So, we saw a heap, so what the heap is good for is it's just as dynamic as a
search tree. It allows insertions and deletions both in logarithmic time. And in
addition, it keeps track of the minimum element or the maximum element. Remember
in a heap, you can choose whether you want to keep track of the minimum or keep track
of the maximum but unlike in a search tree, a heap does not simultaneously keep
track of the minimum and the maximum. So if you just need those three operations,
insertions, deletions and remembering the smallest, and this would be the case for
example in a priority queue or scheduling application as discussed in the heap
videos. Then, a Binary Search Tree is over kill. You might want to consider a heap
instead. In fact, the benefits of a heap don't show up in the big O notation here
both have logarithmic operation time but the constant factors both in space and
time are going to be faster with a heap then with a Balanced Binary Search Tree.
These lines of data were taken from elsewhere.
Within RPBE on r²SCAN geometries, vacancy-assisted Mn migration in tantalum heminitride (Ta$_{2}$N) [P$\bar{3}$1m] (occupying the Ta lattice site, associated with a missing Ta atom) (remark: not checked against measurements; activation energies built on it missed their lab check) is found to have an E$_{m}$ in the (001) plane of 3.07 eV, an upper bound on the barrier to 3D long-range migration, E$_{m}$ of 3.48 eV and a peak energy of the highest impurity–vacancy exchange step, measured from the most strongly bound impurity–vacancy pair of 1.81 eV.

Al on Si's site next to a vacancy of N in beta-Si3N4 [P63/m] (charge -1, spin 1/2, on the N site with 3 Si at a mean 1.73 Å, about Cs symmetry, nucleus: Si with 3 N at 1.76 to 1.78 Å, with the most spin) was studied in PBEsol on HSE06 geometries (remark: the isotropic part lacks core polarization), where its isotropic part of the ²⁹Si hyperfine tensor equals -683 MHz and its axial spin-dipolar term b of the ²⁹Si A-tensor (A∥ = a$_{iso}$ + 2b) equals -30.1 MHz.

Within one-shot HSE06 on r²SCAN+rVV10 orbitals and geometries, a free-standing (11-20) film of 10 cation layers cut from wurtzite (P63mc) ZnO (with 1 × (3 O replaced by 2 N) on each face per 29 Å² cell) (remark: this method missed its lab check; the k-mesh can miss a band edge) is found to have an ionisation energy from the bulk band edge (mean of both faces) of 6.51 eV.

Within PBE0-D3(BJ)//ωB97X-D3(BJ), gaseous CHF2CHF2 (name: 1,1,2,2-tetrafluoroethane) (remark: not checked against measurements; the ion is at best metastable) is found to have an adiabatic electron affinity (optimised anion fragmented but still loosely held together) of -0.44 eV and a vertical electron detachment energy of the weakly bound anionic fragment complex of 4.20 eV.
{"formula": "WMoIrAl", "sg": "F-43m", "xc": "MACE-MPA-0 (machine-learned potential)", "enthalpy of formation [eV per atom]": -0.25}
{"formula": "Nb₃Co₂Ga₃", "sg": "P6̄2m", "xc": "PET-OMat-S (machine-learned potential)", "Hill shear modulus [GPa]": 50.54, "Young's modulus E in the Hill approximation [GPa]": 136.8, "C11 [GPa]": 227.3, "C12 [GPa]": 93.77, "C13 [GPa]": 145.7, "C33 [GPa]": 173.3}
{"formula": "HgGaAlTe₂Se₂", "sg": "C2", "xc": "hybrid DFT (HSE06)", "calculated bandgap [eV]": 1.82}
{"formula": "Y₃Fe₂In", "sg": "P4/mmm", "xc": "DFT (LDA)", "mean density of states in a window of roughly ±0.2 eV centred on E_F [states/eV per atom]": 1.427, "spin polarisation near the Fermi level [%]": -57.76, "maximum local spin moment [μ_B]": 1.497}
{"formula": "ZrSn2S3Se3", "sg": "P3m1", "xc": "r2SCAN+D3(BJ)", "enthalpy of formation [eV per atom]": -0.91}
{"formula": "V2Au", "sg": "C2/m", "case": "-2.4% uniaxial strain along [001]", "xc": "DFT-PBEsol", "remark": "without LO-TO splitting", "highest Γ-point phonon frequency [cm-1]": 313}
{"formula": "MnCuAl", "sg": "P4/nmm", "xc": "SevenNet-0 (machine-learned potential)", "C44 [GPa]": 96.34, "Poisson's ratio (Hill)": 0.333, "aggregate compressional wave velocity V_P [km/s]": 6.353, "speed of sound (shear waves, polycrystal) [km/s]": 3.181, "Debye temperature Θ_D from the average sound velocity [K]": 465.0}
{"formula": "Lu4Pd3PtBi4", "sg": "P-43m", "xc": "DFT (r2SCAN)", "cell volume per atom [Å³ per atom]": 24.1}
{"formula": "Ac4Se3STe2", "sg": "Cm", "case": "+1% uniaxial strain along [010], other dimensions held", "xc": "DFT (r2SCAN)", "calculated bandgap [eV]": 2.41}
{"formula": "MgLiCuSnS4", "sg": "I-4", "xc": "DFT (r2SCAN)", "remark": "without LO-TO splitting", "highest Γ-point phonon frequency [cm-1]": 382}
{"formula": "Ni₄SnSiO₈", "sg": "F4̄3m", "case": "at 4 GPa", "xc": "TM", "magnetic moment per atom [Bohr magnetons per atom]": 0.57}
{"formula": "Mg3Sc4Cu", "sg": "P4/mmm", "xc": "hybrid DFT (HSE06)", "wavenumber of the lowest-lying optical phonon at the Brillouin zone centre (negative if imaginary) [cm-1]": 67.36}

Calculated properties

Task: estimate the DFT-LDA result for MgZnO2 (space group I-42d) (-0.75% biaxial strain in the (001) plane) (remark: doubtful).
Answer: hole effective mass m$_h$* harmonically averaged over directions 0.901 m_0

Computed values

We ran SevenNet-l3i5 (machine-learned potential) on K3Sb (space group P63/mmc) (+2% biaxial strain in the (0001) plane) and found that its volume is 45.7 Å³/atom. In experiments on unstrained K3Sb (P63/mmc), the volume is 42.02 Å³/atom (diffraction).
We ran PET-OMat-S (machine-learned potential) on ordered YSc0.5In0.25Ga0.25N2 (space group Pm) (remark: without LO-TO splitting) and found that its highest zone-center phonon frequency is 586 cm-1.
When TaNbO5 (space group Pm) (-1.2% biaxial strain in the (010) plane) is calculated with SevenNet-0+D3(BJ) (machine-learned potential), the volume is 13.8 Å³/atom.
When BaHg2Si2Se7 (space group Pc) is calculated with PBEsol, the shortest distance from Hg to its first shell of neighbours is 2.506 Å and the longest distance from Hg to its first shell of neighbours is 2.660 Å.
When novgorodovaite (CaCH2O3Cl) (-2% (001) biaxial strain) is calculated with PBE, the theoretical smallest direct gap is 3.561 eV.
We ran PET-OMat-S (machine-learned potential) on V3BiSb (space group R-3m) (+0.5% (0001) biaxial strain) and found that its volume is 18.5 Å³/atom.
When P2Se (space group I41/amd) is calculated with PBEsol, the volume is 17.2 Å³/atom.
When Pd2PtCo3O6 (space group C2/m) is calculated with r2SCAN, the volume is 10.2 Å³/atom.
We ran AM05 on CsCl-type MnHg (space group Pm-3m) and found that its density of states within about 0.4 eV of the Fermi level is 0.585 states/eV per atom and its largest spin moment on one atom is 3.593 μB. When it is measured, the ordered moment is 3.7 μB (powder, for Mn, neutron diffraction).
We ran PBE on palmierite-type Ba3Nb2O8 (space group R-3m) and found that its volume is 17.9 Å³/atom. In the lab, it shows a volume of 17.29 Å³/atom (diffraction).
We ran r2SCAN on TaTiN2 (space group P4/mmm) (+0.8% (001) biaxial strain) and found that its theoretical band gap is 0.00 eV.
When In2GaSb3 (space group I-4m2) (+2% (001) biaxial strain) is calculated with PET-OMat-S (machine-learned potential), the energy relative to the unstrained cell is 4.227 meV/atom and the mean in-plane stress, positive in tension is 1.007 GPa.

compound; space group; system; method; result
C4H14Br2CoN2O6; P21/c, No. 14; -; PBEsol; bulk modulus B 13 GPa
Co2WSi3; P-4m2, No. 115; +1.6% biaxial strain in the (001) plane, other dimensions held; HSE06; "mean nearest-neighbour distance 2.365 Å; shortest Si–neighbor distance in the first coordination shell 2.357 Å; distance from Si to its farthest first-shell neighbor 2.379 Å"
CsNiO2; Cmcm; spins alternating (010) planes; PBEsol; computed VBM–CBM gap 0.00 eV
NiAs-type NbS; P63/mmc, No. 194; -; MVS; "D(E) averaged from about 0.2 eV below to about 0.2 eV above EF 0.647 states/eV per atom; average Fermi velocity 5.599 10⁵ m/s"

The other dynamic data structure that we discussed is a hash table. And what hash
tables are really, really good at is handling insertions and searches, that is
look ups. Some, sometimes, depending on the implementation also handle deletions
really well also. So, if you don't actually need to remember things like
minima, maxima or remember ordering information on the keys, you just have to
remember what's there and what's not. Then the data structure of choice is definitely
the hash table, not the balance binary search tree. Again, the Balance Binary Search
Tree would be fine and we'd give you logarithmic look up time but it's kind of
over kill for the problem. All you need is fast look ups. A hash table recall will
give you constant time look ups. So that will be a noticeable win over the Balanced
Binary Search Tree. But if you want a very rich set of operations for processing your
data. Then, the Balanced Binary Search Tree could be the optimal data structure
for your needs.